Problem Solving and Logical Thinking

  • Look at the picture showing the blowout. What caused it? What could have been done to prevent this happening?

  • Have the children brainstorm other solutions for the elephants when the tire blew out.

  • Do you think that elephants can really fit into a truck? Read the back book-flap to check your answer.

Science

  • Read aloud from a nature book or children's encyclopedia about elephants. Have the children make a chart of where elephants are found in the world, what they eat, how they are used by humans and what distinguishes an African from an Indian elephant.

  • When the elephants finally "climb on board" what do they use to help them? Have you ever used one of these for any purpose? Why are they useful?

Social Science

  • Ask the children if these elephants look happy to be performing in the circus? Do most of the animals they have seen in zoos or circuses seem well fed, cared for and content? Why do some people think that zoos and circuses should not keep any kind of animals in captivity? What do they think?

Drama and Movement

  • For large groups, divide the children into five teams. For smaller groups, individual children may do each activity. Have the children create short pantomimes illustrating these five phrases from the book:
    • we all squeeze in
    • we ride on top
    • we drop with a plop
    • we climb on board
    • we are off to the show

They do not have to be elephants in their skits!

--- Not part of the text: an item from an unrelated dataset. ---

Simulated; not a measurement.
{"material": "amorphous Ho₀.₉Ca₀.₁O₁.₄₅ on GaN", "family": "amorphous insulators on GaN and silicon carbide", "design": {"channel": "GaN", "host": "Ho", "guest": "Ca", "share": 0.1, "nitrogen": 0}, "what": "one periodic stack of amorphous Ho₀.₉Ca₀.₁O₁.₄₅ and GaN(0001), with two interfaces", "formula": "Ca4Ga120Ho38H18N120O70", "method": "Quenched from the melt with the learned potential PET-MAD, and partly relaxed in r²SCAN (our DFT code) with the channel's inner planes held. The barriers use this stack's line-up, HSE06 edges for the channel, and dielectric-dependent PBE0 edges for the vibrating glass. The channel is two mirrored halves, whose backs are capped with hydrogen and face each other across a gap.", "check_against_measurements": {"summary": "Barriers for holes were compared with 18 photoemission values from three groups, mostly of simple oxides on GaN. A change of insulator within one group's values was 0.63 eV off, against 1.03 eV for predicting no change, but among the metal oxides alone it was hardly better than predicting no change. Barriers for electrons failed the same check (1.6 eV off, no better than no change), and oxynitrides, the interface's own dipole and the other properties are unchecked.", "properties": {"barrier for holes": {"bar": "missed, with an error in a change of 0.63 eV, where 0.5 was allowed and predicting no change gives 1.03", "least_change_taken_as_resolved": "0.65 eV"}}, "failed": {"barrier for electrons": "an error in a change of 1.63 eV, against a bar of 0.50 and 1.60 for predicting no change"}}, "known_limit": "Against 12 measured cases on GaN and SiC, ten of this method's conduction edges were within about 0.8 eV, as often high as low. MgO's was about 3 eV too low, and that of an oxide of Al and Ti 1.5 eV too high. So a change in the barrier for electrons between insulators was no better than predicting none. Where our DFT code holds a lanthanide's 4f shell in the core, it uses pslibrary's PAW files with an added f projector. That projector was set by agreement with VASP, so a repeat in VASP isn't wholly independent.", "caveats": ["The learned potential treated Ho as Y. DFT has Ho with its 4f shell in the core, so the edges leave out any 4f levels.", "By our own rule, a cell is partly crystallised if its cations' strongest Bragg peak is over half a perfect crystal's. Glassy ones have 0.15 to 0.4 of it, and some lie between.", "The hybrid's gaps of these glasses can miss those of real films by about 2 eV either way. Silica's is 9.9 eV against a measured 8.9 (Afanas'ev and Stesmans, 2000), and MgO's barriers on GaN are 2.3 eV for holes and 0.1 for electrons, against a measured 1.2 and 2.8 (Supardan and colleagues, 2019)."], "quench_ps": 13.8, "partly_crystallised": false, "strongest_bragg_peak_of_the_cations": 0.27, "barriers_ev": {"electrons": 0.466, "holes": 1.838}, "r2scan_gap_at_one_k_point_ev": 2.074, "largest_force_left_ev_angstrom": 0.123, "structure_from_learned_potential": {"lattice_angstrom": [[9.567, 5.524, 0.0], [-9.567, 5.524, 0.0], [0.0, 0.0, 48.482]], "sites_fractional": [["Ga", 0.0121, 0.4989, 0.5785], ["Ga", 0.1642, 0.8319, 0.5797], ["Ga", 0.0059, 0.0049, 0.5806], ["Ga", 0.1678, 0.3301, 0.5767], ["Ga", 0.3419, 0.6807, 0.5769], ["Ga", 0.3389, 0.1655, 0.5808], ["Ga", 0.4987, 0.5083, 0.5814], ["Ga", 0.6729, 0.8384, 0.5806], ["Ga", 0.5064, 0.0045, 0.5802], ["Ga", 0.6691, 0.3382, 0.571], ["Ga", 0.8345, 0.6669, 0.5817], ["Ga", 0.838, 0.1734, 0.5787], ["N", 0.1694, 0.6702, 0.5645], ["N", 0.3354, 0.9978, 0.5663], ["N", 0.1736, 0.1654, 0.565], ["N", 0.3346, 0.5058, 0.5654], ["N", 0.5121, 0.8432, 0.5649], ["N", 0.5018, 0.3407, 0.5664], ["N", 0.6703, 0.6684, 0.5668], ["N", 0.8385, 0.005, 0.5661], ["N", 0.6685, 0.1707, 0.5646], ["N", 0.8415, 0.5037, 0.5664], ["N", 0.9977, 0.8331, 0.5668], ["N", 0.003, 0.3329, 0.5639], ["Ga", 0.1673, 0.6677, 0.525], ["Ga", 0.3334, 0.9994, 0.5261], ["Ga", 0.167, 0.1654, 0.5254], ["Ga", 0.3337, 0.501, 0.5254], ["Ga", 0.5025, 0.8351, 0.5252], ["Ga", 0.4972, 0.3342, 0.5251], ["Ga", 0.6672, 0.6671, 0.5264], ["Ga", 0.8341, 0.0001, 0.526], ["Ga",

  • Play the section about the elephants from The Carnival of the Animals by Saint-Saens. As they listen, have the children imitate an elephant parade by walking in a line, bent over at the waist, clasping their hands in front of them like an elephant's trunk. They can slowly swing their "trunks" to and fro as they walk.

  • Does anyone know how to ride a unicycle? If not, you can have a bike rally anyway, using bicycles or tricycles.

Music Appreciation

  • Page through the book and see if the children can identify the musical instruments that are shown (drum, trombone and trumpet). Talk about the different sounds that these and other instruments make. If possible, listen to a recording of Peter and the Wolf to identify more instruments. The children can also create their own band using tissue-wrapped combs as kazoos, any hollow container as drums and paper-towel rolls as horns.

Related Literature

  • Read or tell the old story of "The Three Blind Men and the Elephant". Other elephant books include Dr. Seuss' Horton Hatches the Egg and Disney's Dumbo.

Art

  • Have the children examine the fanciful costume that each elephant is wearing. Make large elephant outlines from 12x16 pieces of gray construction paper. Provide scraps of colorful fabric, glitter, ribbons, etc. and have each child "dress" his or her circus performer.

  • Have each child choose a favorite zoo animal and draw and color a large picture of that animal. You can create your own zoo by placing all the pictures around the walls.

Culminating Activity

  • Hold a class or neighborhood circus. Putting on costumes and eating popcorn are the best parts, but you can also have animal acts with pets, tightrope walkers (rope on the ground, of course) and jugglers.